Court Sustains Conviction of Woman Who Criticized Muhammad's Marriage to a Child
The European Court of Human Rights ruled last week that defamatory comments about the prophet Muhammad are not covered by free speech.
According to The National Review, the court decided that insulting Muhammad “goes beyond the permissible limits of an objective debate” and could “stir up prejudice and put at risk religious peace.”
The ruling came after an Austrian woman claimed that her conviction for describing Muhammad as a “pedophile” violated her free speech rights. The woman had said during public seminars that Muhammad’s marriage to a 6-year-old girl was consummated when she was 9, and thus could be described as pedophilia.
“What do we call it, if it is not pedophilia?” she said.
A reporter covering the seminars took the comments to an editor who turned them over to police, according to Life Site News.
In 2011, the woman was convicted of disparaging religious doctrines and sentenced to pay a $574 fine. An Austrian appeals court upheld the original conviction.

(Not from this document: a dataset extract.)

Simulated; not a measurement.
{"formula": "Ca2NiC4", "space_group": "Ibam", "property": "Bader charges", "method": {"name": "r²SCAN, with Bader's analysis of the density", "program": "our DFT code", "known_error": "In our tests on over 100 crystals, our DFT code's and VASP's mean charges of an element differed by 0.01 e in the median, and by about 0.3 e at most, in perchlorates, where our DFT code's match a calculation with all the electrons."}, "notes": ["Sites are numbered by element in the order of the structure's list, and are given only where an element's atoms differ by 0.05 e or more.", "A Bader charge is not an oxidation state: in a salt it's usually smaller, and in an alloy it also counts how the atoms share the space.", "Our own script averages the atoms' charges, and gives any maximum of the density on a bond between two like atoms of a non-metal or metalloid to those atoms.", "The remaining notes are on the crystal's structure and ground state.", "In an intermetallic compound, boride, carbide or silicide of a transition metal, the gap in r²SCAN can be too wide as well as too narrow."], "values": {"mean_charges_e": {"Ca": 1.5, "Ni": 0.38, "C": -0.84}, "charges_of_unlike_sites_e": {"C1": -0.82, "C2": -0.87}, "mean_basin_volumes_Å3": {"Ca": 12.8, "Ni": 12.9, "C": 14.9}}, "structure": {"cell": {"a": 7.422, "b": 10.429, "c": 5.068}, "sites": [["Ca", "8j", 0.1736, 0.3575, 0], ["Ni", "4a", 0, 0, 0.25], ["C", "8j", 0.1684, 0.6293, 0], ["C", "8j", 0.17, 0.0859, 0]], "relaxed_in": "r²SCAN", "starting_structure": "a calculated one from the Alexandria database"}, "ground_state": {"method": "r²SCAN", "program": "our DFT code", "energy_above_hull_meV_per_atom": 111, "magnetic_order": "none"}, "run_times": {"this_property": ["Our DFT code, r²SCAN single point with Bader charges (14 atoms, 192 k-points): 50 s on 4 vCPUs (Intel Xeon)."]}}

In the most recent court decision, the court said the woman’s comments were “not objective and had no intention of contributing to public debate.”
“The national courts found that Ms. S had subjectively labeled Muhammad with pedophilia as his general sexual preference, and that she failed to neutrally inform her audience of the historical background, which consequently did not allow for a serious debate on that issue,” the court said.
Under the European Court of Human Rights, Austria has the right “to ensure the peaceful co-existence of religious and non-religious groups and individuals under its jurisdiction by ensuring an atmosphere of mutual tolerance.”